The lawsuit demands that reporters and other witnesses be permitted to view the execution, without interruption, from the time the condemned prisoner enters the execution chamber until he or she leaves it.
At the Lockett execution, as with other executions in Oklahoma, the windows for witnesses to look into the execution chamber were covered by blinds while Lockett was brought into the chamber, strapped down, and had intravenous lines inserted. The blinds were raised only when officials began to administer the lethal drugs. After about 20 additional minutes, state officials closed the blinds after Lockett began to writhe, groan, and speak when he should have been unconscious.

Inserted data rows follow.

- C20H16MnN6O10 in P-1: ML-r²SCAN+rVV10 shifted to the HSE06 gap Abbe number 22.1
- Ba2Sr3La3Bi2Se10F5 in P4/nmm: ML-r²SCAN+rVV10 shifted to the HSE06 gap Abbe number 6.9
- KZr2(AsO4)3 in R-3c: ML-r²SCAN shifted to the HSE06 gap Abbe number 44.4
- SrGa2O4 (strontium gallate) in C2/c: ML-r²SCAN shifted to the HSE06 gap Abbe number 42.5
- ZnCr3O(PO4)3 in P21/m: ML-r²SCAN+U shifted to the HSE06 gap Abbe number 35.3
- C11H9F2N3O5 in P-1: ML-r²SCAN+rVV10 shifted to the HSE06 gap Abbe number 19.3
- Cu(NH3)2Cl2 in Cmcm: ML-r²SCAN+U+rVV10 shifted to the HSE06 gap Abbe number 21.5
- Li2YIO6 in P2_1/c: ML-r²SCAN shifted to the HSE06 gap Abbe number 45.5
- zircon-type terbium arsenate: ML-r²SCAN shifted to the HSE06 gap Abbe number 57.7
- Ra3Ga2O5F2 in I4/mmm: ML-r²SCAN shifted to the HSE06 gap Abbe number 33.7
- KTlNiF4 in I4mm: ML-r²SCAN shifted to the HSE06 gap Abbe number 33.1
- Ca12Mg8Te10Se5S5 in P2/m: ML-r²SCAN+rVV10 shifted to the HSE06 gap Abbe number 13.2
- Cs2SnW3O12 in C2: ML-r²SCAN shifted to the HSE06 gap Abbe number 24.9
- BaCu(SiO3)F2 in Pbcm: ML-r²SCAN shifted to the HSE06 gap Abbe number 48.6
- BaNiCaMoO6 in F-43m: ML-r²SCAN shifted to the HSE06 gap Abbe number 14.9
- CsHfIO6 in P312: ML-r²SCAN shifted to the HSE06 gap Abbe number 39.3
- NaAgB2S7 in P3m1: ML-r²SCAN shifted to the HSE06 gap Abbe number 13.3
- KH2PO4 (potassium dihydrogen phosphate) in Imm2: ML-r²SCAN shifted to the HSE06 gap Abbe number 88
- C18H20O8P2Pb in C2: ML-r²SCAN+rVV10 shifted to the HSE06 gap Abbe number 31.7
- HgCu(CO3)F2 in P63/m: ML-r²SCAN shifted to the HSE06 gap Abbe number 32.9
- C8H18BBr2NO2 in P-1: ML-r²SCAN shifted to the HSE06 gap Abbe number 49.7
- B16H20P8O8Zn in P-1: ML-r²SCAN+rVV10 shifted to the HSE06 gap Abbe number 30.6
- Cs4Cu3PbI4F4 in Pnma: ML-r²SCAN+rVV10 shifted to the HSE06 gap Abbe number 15.7
- S6H9FeBr3P in P2_1/c: ML-r²SCAN+rVV10 shifted to the HSE06 gap Abbe number 8.9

# Properties predicted by machine learning for materials that may not exist

ML-r²SCAN run on LaZr2Fe9 (space group R-3m) finished: modulus of elasticity = 168 GPa
ML-r²SCAN run on CaIr2In (space group Fm-3m) finished: modulus of elasticity = 156 GPa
Surrogate-model predictions (not simulated directly):

[ML-r²SCAN] Mg4Ti3MnNb10N16 in P6_3/mmc: bulk modulus B0 = 266 GPa
[ML-r2SCAN+rVV10] LaGdAs2N in R-3m: bulk modulus B0 = 73 GPa
[ML-r²SCAN] AlMg2Sn2 in I4/mmm: bulk modulus B0 = 50 GPa
[ML-r²SCAN] MgHfNi2Bi2 in I-42d: bulk modulus B0 = 99 GPa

The blinds stayed down for approximately 20 more minutes, during which prison officials said they tried to determine the problem, called off the execution, and finally declared Lockett dead of a heart attack. Also in that time, members of the press could hear sounds coming from the execution chamber indicating pain and suffering, but they were unable to verify their exact source or nature because they could not see what was happening. There were no independent witnesses to Lockett’s death, and the precise cause of death has yet to be determined.
Reporter Katie Fretland, a plaintiff in the lawsuit, attended the Lockett execution for The Oklahoma Observer and The Guardian.
“At an execution, the press serves as the public’s eyes and ears,” Fretland said. “The government shouldn’t be allowed to effectively blindfold us when things go wrong. The public has a right to the whole story, not a version edited by government officials.”